→ **TASK REQUIREMENTS**:
[a] Decide whether each statement agrees with the text about a literary guide to Paris, answering yes or no and quoting the words that settle it: (i) the guide is still in print; (ii) used copies of the guide can be found; (iii) Paris changes completely as time passes.
[b] According to the Hemingway quotation in the text about a literary guide to Paris, what two things is the magic in the name of France like?

*** PASSAGE PROVIDED ***

Wednesday, January 02, 2019

Walks in Hemingway's Paris A Guide to Paris for the Literary Traveler by Noel Riley Fitch

If you search for a literary guide there is nothing better than this book published (it's out-of-print, but you will find with simplicity used copies) by St.Martin's Press Walks in Hemingway's Paris A Guide to Paris for the Literary Traveler by Noel Riley Fitch. 


"There is a magic in the name of France. It is the magic like the smell of the sea or the sight of blue hills. It is a very old magic" wrote once Hemingway.

Paris: a city for every person; every generation tells its story, different and similar at the past one but unique and with other problems.


Paris is modern, old, she searches for the new but remains enchantingly unique and also if time passes by the city never changes completely. As Hemingway wrote: "There is never any ending to Paris and the memory of each person who has lived in it differs from that of any other."

*** RAW DATA ***

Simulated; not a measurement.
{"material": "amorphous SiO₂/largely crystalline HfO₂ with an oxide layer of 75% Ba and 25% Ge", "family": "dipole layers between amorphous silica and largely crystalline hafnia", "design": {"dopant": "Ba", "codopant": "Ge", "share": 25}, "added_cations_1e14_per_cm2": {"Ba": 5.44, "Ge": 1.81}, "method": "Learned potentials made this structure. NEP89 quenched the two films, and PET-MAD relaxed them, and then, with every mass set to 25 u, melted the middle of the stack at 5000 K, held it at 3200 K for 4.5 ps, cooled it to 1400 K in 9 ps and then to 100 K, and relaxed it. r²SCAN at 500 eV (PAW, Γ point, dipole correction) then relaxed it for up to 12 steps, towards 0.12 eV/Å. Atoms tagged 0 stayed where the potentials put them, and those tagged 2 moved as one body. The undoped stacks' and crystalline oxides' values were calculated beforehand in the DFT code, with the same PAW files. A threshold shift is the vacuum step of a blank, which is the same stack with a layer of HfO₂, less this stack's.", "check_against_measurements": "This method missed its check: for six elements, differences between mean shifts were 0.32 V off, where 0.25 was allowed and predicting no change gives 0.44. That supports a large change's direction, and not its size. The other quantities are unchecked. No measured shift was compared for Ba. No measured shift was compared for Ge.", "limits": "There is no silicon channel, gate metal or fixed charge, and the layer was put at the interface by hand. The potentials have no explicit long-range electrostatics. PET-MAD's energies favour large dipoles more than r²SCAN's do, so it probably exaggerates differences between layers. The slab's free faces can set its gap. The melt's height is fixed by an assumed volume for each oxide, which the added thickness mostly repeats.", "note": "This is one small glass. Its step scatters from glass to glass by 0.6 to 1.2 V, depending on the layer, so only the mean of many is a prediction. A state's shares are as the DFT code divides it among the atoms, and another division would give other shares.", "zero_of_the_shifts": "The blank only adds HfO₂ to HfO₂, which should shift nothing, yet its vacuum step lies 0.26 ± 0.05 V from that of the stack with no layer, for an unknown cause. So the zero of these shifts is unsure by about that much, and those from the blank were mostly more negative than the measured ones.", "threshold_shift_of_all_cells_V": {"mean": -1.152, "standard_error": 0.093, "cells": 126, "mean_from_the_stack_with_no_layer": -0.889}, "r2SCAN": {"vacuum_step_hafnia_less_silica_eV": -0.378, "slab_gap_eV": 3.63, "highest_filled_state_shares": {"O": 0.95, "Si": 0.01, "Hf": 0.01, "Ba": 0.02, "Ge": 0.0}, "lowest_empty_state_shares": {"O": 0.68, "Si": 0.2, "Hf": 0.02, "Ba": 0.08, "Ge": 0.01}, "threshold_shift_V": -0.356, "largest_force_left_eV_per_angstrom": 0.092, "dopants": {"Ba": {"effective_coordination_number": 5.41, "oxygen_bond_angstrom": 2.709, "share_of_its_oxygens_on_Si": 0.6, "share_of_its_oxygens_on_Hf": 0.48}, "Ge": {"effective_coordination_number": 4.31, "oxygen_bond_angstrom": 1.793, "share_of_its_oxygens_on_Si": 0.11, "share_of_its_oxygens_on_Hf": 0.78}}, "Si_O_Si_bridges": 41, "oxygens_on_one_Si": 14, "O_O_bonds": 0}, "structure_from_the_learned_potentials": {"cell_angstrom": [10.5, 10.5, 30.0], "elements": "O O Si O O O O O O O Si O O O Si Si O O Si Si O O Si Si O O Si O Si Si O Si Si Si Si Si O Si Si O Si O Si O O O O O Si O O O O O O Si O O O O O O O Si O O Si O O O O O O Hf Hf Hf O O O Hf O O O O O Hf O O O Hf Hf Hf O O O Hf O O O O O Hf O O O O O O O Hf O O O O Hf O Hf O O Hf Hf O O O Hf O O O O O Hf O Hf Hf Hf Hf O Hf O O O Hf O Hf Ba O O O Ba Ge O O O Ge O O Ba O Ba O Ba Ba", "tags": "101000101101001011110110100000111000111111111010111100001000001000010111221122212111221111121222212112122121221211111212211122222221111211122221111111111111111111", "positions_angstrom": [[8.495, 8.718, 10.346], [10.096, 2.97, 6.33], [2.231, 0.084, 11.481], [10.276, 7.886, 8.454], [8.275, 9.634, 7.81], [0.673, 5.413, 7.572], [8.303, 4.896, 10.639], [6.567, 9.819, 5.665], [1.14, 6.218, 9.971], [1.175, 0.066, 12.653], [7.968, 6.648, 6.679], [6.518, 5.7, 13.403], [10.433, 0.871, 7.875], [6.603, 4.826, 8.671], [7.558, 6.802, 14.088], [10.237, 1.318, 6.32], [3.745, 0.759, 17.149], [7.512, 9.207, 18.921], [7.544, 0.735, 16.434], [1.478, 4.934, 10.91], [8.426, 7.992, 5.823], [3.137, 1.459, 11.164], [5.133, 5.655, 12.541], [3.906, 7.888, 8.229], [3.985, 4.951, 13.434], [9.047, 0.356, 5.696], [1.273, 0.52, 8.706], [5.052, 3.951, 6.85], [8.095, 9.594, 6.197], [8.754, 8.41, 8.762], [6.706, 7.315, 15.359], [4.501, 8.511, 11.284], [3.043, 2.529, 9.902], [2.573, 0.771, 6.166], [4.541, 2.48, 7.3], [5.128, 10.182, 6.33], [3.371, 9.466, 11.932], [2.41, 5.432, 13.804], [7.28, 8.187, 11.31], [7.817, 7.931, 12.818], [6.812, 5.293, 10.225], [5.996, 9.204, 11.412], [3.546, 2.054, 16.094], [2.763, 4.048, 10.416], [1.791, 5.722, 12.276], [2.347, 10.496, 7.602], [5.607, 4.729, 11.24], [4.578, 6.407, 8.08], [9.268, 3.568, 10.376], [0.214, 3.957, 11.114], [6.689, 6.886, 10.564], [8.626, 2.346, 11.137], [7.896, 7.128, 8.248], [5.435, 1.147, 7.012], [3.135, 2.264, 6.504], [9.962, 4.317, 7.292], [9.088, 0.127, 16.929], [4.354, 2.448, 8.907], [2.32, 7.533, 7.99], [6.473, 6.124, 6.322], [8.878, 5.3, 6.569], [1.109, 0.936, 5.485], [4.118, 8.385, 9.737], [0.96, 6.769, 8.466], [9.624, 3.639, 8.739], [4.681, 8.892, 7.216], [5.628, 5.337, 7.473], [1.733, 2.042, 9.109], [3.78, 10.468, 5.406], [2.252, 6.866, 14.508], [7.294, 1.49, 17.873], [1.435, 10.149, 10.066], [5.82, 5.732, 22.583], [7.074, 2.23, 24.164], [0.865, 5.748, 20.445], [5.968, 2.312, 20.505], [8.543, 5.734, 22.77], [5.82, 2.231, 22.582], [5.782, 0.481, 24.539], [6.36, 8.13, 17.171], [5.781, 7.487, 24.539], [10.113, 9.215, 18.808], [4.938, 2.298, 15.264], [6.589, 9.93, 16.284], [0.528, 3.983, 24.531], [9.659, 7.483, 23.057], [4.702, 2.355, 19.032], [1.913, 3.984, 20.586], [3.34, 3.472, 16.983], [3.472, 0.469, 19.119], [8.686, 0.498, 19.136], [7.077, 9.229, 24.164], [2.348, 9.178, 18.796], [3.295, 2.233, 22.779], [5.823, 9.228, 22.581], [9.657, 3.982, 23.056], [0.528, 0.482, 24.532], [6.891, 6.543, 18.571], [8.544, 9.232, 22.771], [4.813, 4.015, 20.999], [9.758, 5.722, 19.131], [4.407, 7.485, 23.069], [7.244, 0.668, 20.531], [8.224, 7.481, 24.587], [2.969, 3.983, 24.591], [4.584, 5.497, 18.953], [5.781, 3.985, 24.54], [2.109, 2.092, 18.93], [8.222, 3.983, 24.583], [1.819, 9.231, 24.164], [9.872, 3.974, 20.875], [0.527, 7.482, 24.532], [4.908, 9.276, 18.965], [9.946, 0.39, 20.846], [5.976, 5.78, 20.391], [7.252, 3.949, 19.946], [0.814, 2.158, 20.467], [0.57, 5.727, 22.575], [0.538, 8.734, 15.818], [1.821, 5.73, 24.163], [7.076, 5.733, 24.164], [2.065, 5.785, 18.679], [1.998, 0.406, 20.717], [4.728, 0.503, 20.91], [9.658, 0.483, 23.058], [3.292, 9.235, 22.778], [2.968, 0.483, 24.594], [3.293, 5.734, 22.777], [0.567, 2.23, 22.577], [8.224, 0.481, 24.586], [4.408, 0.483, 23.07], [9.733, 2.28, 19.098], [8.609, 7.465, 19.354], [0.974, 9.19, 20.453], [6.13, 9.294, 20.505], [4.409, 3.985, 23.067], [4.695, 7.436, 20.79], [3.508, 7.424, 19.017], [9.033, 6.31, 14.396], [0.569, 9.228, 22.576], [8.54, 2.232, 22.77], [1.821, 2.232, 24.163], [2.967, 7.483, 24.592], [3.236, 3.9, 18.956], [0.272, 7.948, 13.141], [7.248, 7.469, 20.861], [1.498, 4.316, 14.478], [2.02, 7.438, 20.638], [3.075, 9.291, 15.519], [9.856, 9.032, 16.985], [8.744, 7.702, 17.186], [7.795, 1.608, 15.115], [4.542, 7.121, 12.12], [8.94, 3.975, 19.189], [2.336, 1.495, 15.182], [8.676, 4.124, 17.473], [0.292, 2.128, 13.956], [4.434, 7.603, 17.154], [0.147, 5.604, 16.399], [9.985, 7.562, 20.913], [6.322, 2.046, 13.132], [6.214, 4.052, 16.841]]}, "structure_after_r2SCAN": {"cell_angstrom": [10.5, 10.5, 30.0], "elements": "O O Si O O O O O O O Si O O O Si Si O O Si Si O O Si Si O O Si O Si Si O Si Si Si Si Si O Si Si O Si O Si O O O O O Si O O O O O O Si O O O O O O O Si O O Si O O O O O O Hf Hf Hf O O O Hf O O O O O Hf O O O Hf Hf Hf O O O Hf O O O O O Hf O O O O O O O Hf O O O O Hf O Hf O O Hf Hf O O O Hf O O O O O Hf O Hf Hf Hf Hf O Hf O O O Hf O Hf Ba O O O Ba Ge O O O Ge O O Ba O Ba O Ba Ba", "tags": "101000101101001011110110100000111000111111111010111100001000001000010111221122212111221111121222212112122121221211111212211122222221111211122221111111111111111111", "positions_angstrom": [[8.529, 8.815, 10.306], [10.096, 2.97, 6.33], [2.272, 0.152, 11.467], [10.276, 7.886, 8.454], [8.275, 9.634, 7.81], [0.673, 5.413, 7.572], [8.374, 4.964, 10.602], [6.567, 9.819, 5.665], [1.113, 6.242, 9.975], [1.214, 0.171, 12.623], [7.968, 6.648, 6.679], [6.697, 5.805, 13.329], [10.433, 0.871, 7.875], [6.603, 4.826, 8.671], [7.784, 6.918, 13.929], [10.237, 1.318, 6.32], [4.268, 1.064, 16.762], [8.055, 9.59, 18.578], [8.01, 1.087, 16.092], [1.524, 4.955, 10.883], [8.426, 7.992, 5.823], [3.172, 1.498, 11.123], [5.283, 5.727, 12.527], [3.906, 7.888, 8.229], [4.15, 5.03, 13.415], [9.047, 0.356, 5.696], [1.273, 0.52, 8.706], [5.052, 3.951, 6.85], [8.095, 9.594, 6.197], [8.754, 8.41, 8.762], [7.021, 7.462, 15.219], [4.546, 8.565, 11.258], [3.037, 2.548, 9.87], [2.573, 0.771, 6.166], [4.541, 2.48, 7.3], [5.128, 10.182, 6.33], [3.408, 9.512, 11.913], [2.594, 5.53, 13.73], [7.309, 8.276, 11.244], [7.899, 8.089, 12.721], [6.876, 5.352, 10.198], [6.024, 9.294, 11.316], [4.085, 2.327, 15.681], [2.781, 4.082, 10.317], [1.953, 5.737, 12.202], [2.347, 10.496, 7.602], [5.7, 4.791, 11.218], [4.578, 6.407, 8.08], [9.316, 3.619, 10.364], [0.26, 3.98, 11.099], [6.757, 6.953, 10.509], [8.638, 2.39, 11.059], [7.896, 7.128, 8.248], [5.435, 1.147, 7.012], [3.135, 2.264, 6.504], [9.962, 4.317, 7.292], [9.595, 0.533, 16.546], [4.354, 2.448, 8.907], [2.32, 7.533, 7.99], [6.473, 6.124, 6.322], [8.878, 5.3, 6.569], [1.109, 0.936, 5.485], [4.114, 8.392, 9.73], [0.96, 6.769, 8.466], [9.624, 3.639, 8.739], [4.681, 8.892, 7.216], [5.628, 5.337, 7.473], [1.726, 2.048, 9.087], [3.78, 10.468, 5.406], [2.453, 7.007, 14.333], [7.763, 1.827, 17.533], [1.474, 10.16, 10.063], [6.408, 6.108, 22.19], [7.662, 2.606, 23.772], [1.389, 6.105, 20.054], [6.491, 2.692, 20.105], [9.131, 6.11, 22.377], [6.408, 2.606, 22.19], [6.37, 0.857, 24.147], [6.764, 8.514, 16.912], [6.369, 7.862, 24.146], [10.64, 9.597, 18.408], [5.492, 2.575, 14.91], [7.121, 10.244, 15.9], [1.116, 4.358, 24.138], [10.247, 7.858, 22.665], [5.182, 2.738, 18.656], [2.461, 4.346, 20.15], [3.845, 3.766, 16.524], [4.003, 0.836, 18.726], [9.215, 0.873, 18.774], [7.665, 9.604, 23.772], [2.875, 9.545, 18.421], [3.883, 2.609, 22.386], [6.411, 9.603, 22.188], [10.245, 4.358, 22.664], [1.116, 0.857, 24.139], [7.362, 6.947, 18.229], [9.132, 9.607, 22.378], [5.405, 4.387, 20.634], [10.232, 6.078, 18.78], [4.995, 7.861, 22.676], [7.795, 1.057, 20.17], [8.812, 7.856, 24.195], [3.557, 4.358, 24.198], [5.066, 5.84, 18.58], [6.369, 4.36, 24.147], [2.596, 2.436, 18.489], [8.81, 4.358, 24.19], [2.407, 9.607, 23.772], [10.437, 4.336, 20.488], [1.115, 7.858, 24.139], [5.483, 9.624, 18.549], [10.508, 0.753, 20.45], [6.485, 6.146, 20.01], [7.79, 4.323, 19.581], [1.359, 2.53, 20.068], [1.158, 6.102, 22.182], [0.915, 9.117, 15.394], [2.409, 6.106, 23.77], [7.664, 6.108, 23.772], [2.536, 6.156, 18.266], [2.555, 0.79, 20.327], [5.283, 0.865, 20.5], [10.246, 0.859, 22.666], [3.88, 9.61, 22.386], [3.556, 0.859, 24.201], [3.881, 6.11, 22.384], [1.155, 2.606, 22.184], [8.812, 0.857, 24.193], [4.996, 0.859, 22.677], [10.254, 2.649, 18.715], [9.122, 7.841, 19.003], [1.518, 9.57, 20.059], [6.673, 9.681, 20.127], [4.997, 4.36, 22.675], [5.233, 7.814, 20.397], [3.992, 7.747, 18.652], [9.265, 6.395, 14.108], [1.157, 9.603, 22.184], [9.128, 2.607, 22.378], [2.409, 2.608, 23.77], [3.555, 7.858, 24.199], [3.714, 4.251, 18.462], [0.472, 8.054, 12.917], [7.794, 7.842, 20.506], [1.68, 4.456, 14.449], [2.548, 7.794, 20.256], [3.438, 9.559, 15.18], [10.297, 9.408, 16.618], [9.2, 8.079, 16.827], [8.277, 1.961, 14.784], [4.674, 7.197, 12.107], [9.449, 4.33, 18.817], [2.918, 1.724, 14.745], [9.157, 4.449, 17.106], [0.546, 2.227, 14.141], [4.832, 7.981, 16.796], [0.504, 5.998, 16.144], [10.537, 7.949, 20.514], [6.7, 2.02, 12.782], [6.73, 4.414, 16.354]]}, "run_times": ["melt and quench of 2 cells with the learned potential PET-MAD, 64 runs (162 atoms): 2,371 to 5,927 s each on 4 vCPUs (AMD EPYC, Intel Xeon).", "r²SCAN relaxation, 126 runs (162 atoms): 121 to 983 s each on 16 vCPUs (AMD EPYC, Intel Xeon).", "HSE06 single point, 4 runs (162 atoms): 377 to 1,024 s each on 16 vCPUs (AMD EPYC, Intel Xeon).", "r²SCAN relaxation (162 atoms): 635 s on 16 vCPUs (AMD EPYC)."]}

***

→ **ANSWERS BY TASK**:
[a] (i) No: "it's out-of-print". (ii) Yes: "you will find with simplicity used copies". (iii) No: "the city never changes completely".

[b] The smell of the sea or the sight of blue hills.